What we have seen? At the first stage of the integration routine Maple tries to simplify the problem by applying the known integration rules for polynomials (rule (e) in section 2.). Next, (as any calculus student would) tries to integrate using simple table lookup processes. Then looks for other specific types of intergrands and uses appropriate methods: integration by part technique, possible substitutions (here called derivative-devides method). This heuristic method used by Maple obtains the correct answer for a suprisingly large percentage of integral problems. (And even very quickly). If the heuristic part fails then the problem is converted into the exp-log notation and a finite decision procedure is invoked. The result of the latter procedure will be either the integral expressed in the exp-log notation or an indication that could not find the elementary integral in which cases $\int f(x)\,dx$ returns itself. Does it mean that the elementary integral does not exist? Not by all means. In such cases some very elementary trick could help.

EXAMPLE 4.4. -- Don't trust Maple's integrator too much.

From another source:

["In", 0.2593, 0.7404, 0.0932], ["In", 0.5017, 0.9957, 0.0937], ["In", 0.7553, 0.2484, 0.0948], ["In", 0.5063, 0.4947, 0.0953], ["In", 0.7527, 0.7487, 0.0929], ["P", 0.1462, 0.3742, 0.0387], ["P", 0.3865, 0.127, 0.0444], ["P", 0.1375, 0.8757, 0.0491], ["P", 0.3926, 0.6164, 0.0438], ["P", 0.6355, 0.3759, 0.0473], ["P", 0.8866, 0.1323, 0.0467], ["P", 0.6195, 0.8684, 0.0447], ["P", 0.8935, 0.6291, 0.0469], ["In", 0.0253, 0.2371, 0.9943], ["In", 0.2452, 0.0146, 0.0016], ["In", 0.0071, 0.7727, 0.9995], ["In", 0.316, 0.4636, 0.9926], ["In", 0.5355, 0.2317, 0.9979], ["In", 0.7575, 0.9998, 0.0062], ["In", 0.5166, 0.7296, 0.9902], ["In", 0.7484, 0.5227, 0.004], ["O", 0.8994, 0.0587, 0.7584], ["O", 0.2705, 0.4877, 0.7155], ["O", 0.974, 0.6849, 0.7821], ["O", 0.3131, 0.1209, 0.5884], ["O", 0.9379, 0.899, 0.8094], ["Zr", 0.4777, 0.6901, 0.5579], ["O", 0.7096, 0.8364, 0.7223], ["O", 0.7386, 0.045, 0.8305], ["Be", 0.3374, 0.384, 0.8537], ["O", 0.1515, 0.8375, 0.7884], ["O", 0.9691, 0.3537, 0.5885], ["O", 0.5786, 0.636, 0.5083], ["O", 0.6496, 0.1575, 0.5802], ["O", 0.994, 0.8222, 0.5715], ["O", 0.2858, 0.6611, 0.6687], ["O", 0.9737, 0.2828, 0.9337], ["Be", 0.0465, 0.8272, 0.8983], ["O", 0.94, 0.502, 0.5264], ["Zr", 0.6002, 0.7217, 0.7583], ["O", 0.2953, 0.4159, 0.6393], ["O", 0.8569, 0.86, 0.9827], ["Zr", 0.7854, 0.7784, 0.9296], ["Be", 0.226, 0.7614, 0.7518], ["O", 0.88, 0.3569, 0.6856], ["Be", 0.6118, 0.7713, 0.8506], ["Zr", 0.2989, 0.5042, 0.7783], ["O", 0.6037, 0.3141, 0.8187], ["O", 0.8248, 0.3618, 0.8795], ["O", 0.3237, 0.8614, 0.6339], ["Be", 0.1273, 0.0437, 0.6609], ["O", 0.6885, 0.4138, 0.7475], ["O", 0.4504, 0.0511, 0.5281], ["Zr", 0.3622, 0.9457, 0.5757], ["Be", 0.4956, 0.3927, 0.9181], ["O", 0.8738, 0.8342, 0.6484], ["Zr", 0.5362, 0.4948, 0.8372], ["O", 0.346, 0.5205, 0.8512], ["Be", 0.3776, 0.9273, 0.7465], ["O", 0.0886, 0.5509, 0.8886], ["Be", 0.9168, 0.3796, 0.8412], ["O", 0.4496, 0.8564, 0.7803], ["Be", 0.1061, 0.8674, 0.5974], ["O", 0.5261, 0.6775, 0.82], ["Be", 0.0307, 0.7765, 0.8139], ["O", 0.9107, 0.817, 0.8898], ["Be", 0.1891, 0.6012, 0.6942], ["O", 0.5326, 0.2463, 0.7404], ["O", 0.1512, 0.5023, 0.5751], ["Zr", 0.0593, 0.9709, 0.7623], ["O", 0.6615, 0.1322, 0.4943], ["Be", 0.1311, 0.0517, 0.9265], ["Be", 0.5634, 0.935, 0.6142], ["O", 0.4385, 0.3161, 0.5965], ["O", 0.5059, 0.4019, 0.6755], ["O", 0.1308, 0.6711, 0.7321], ["Zr", 0.6073, 0.0555, 0.9075], ["O", 0.1397, 0.1534, 0.889], ["O", 0.4002, 0.2121, 0.672], ["Be", 0.9943, 0.5494, 0.6942], ["O", 0.8062, 0.3079, 0.5258], ["O", 0.544, 0.8919, 0.8689], ["Zr", 0.3701, 0.9062, 0.9038], ["O", 0.089, 0.9186, 0.6463], ["O", 0.3536, 0.7936, 0.5314], ["Be", 0.7691, 0.5752, 0.6104], ["O", 0.5858, 0.4812, 0.9021], ["Be", 0.2626, 0.7473, 0.6341], ["O", 0.6886, 0.7046, 0.883], ["O", 0.3229, 0.675, 0.7752], ["O", 0.1052, 0.095, 0.9742], ["O", 0.085, 0.1352, 0.624], ["Zr", 0.7732, 0.714, 0.6784], ["O", 0.9255, 0.6588, 0.6962], ["O", 0.5186, 0.846, 0.581], ["O", 0.503, 0.112, 0.8454], ["O", 0.2687, 0.0522, 0.6721], ["O", 0.879, 0.6233, 0.9247], ["Zr", 0.1501, 0.121, 0.5634], ["O", 0.7437, 0.5371, 0.6584], ["O", 0.2561, 0.9594, 0.8551], ["Be", 0.2135, 0.8403, 0.8376], ["O",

$\scriptstyle>$ f:=x->log(x+sqrt(x^2+1));


\begin{displaymath}
f := x\rightarrow {\rm log}(x + \sqrt{x^{2} + 1})
\end{displaymath}

$\scriptstyle>$ Int(f(x),x);


\begin{displaymath}
{\displaystyle \int } {\rm ln}(x + \sqrt{x^{2} + 1})\,dx
\end{displaymath}

$\scriptstyle>$ value(%);


\begin{displaymath}
{\displaystyle \int } {\rm ln}(x + \sqrt{x^{2} + 1})\,dx
\end{displaymath}

Would it mean that the result is not an elementary function? Putting

\begin{displaymath}f(x)={\rm ln}(x + \sqrt{x^{2} + 1}),\end{displaymath}

the partial integration yields

$\scriptstyle>$ Int(f(x),x) = x*f(x)-Int(x*diff(f(x),x),x);


\begin{displaymath}
{\displaystyle \int } {\rm ln}(x + \sqrt{x^{2} + 1})\,dx=x\,...
...e \frac {x}{\sqrt{x^{2} + 1}}} )}{x
+ \sqrt{x^{2} + 1}}} \,dx
\end{displaymath}

$\scriptstyle>$ value(%);


\begin{displaymath}
{\displaystyle \int } {\rm ln}(x + \sqrt{x^{2} + 1})\,dx=x\,{\rm ln}(x + \sqrt{x^{2} + 1}) - \sqrt{x^{2} + 1}.
\end{displaymath}

Exercise 4.1.

Compute $\int e^{{\rm arcsin}(x)}\,dx$.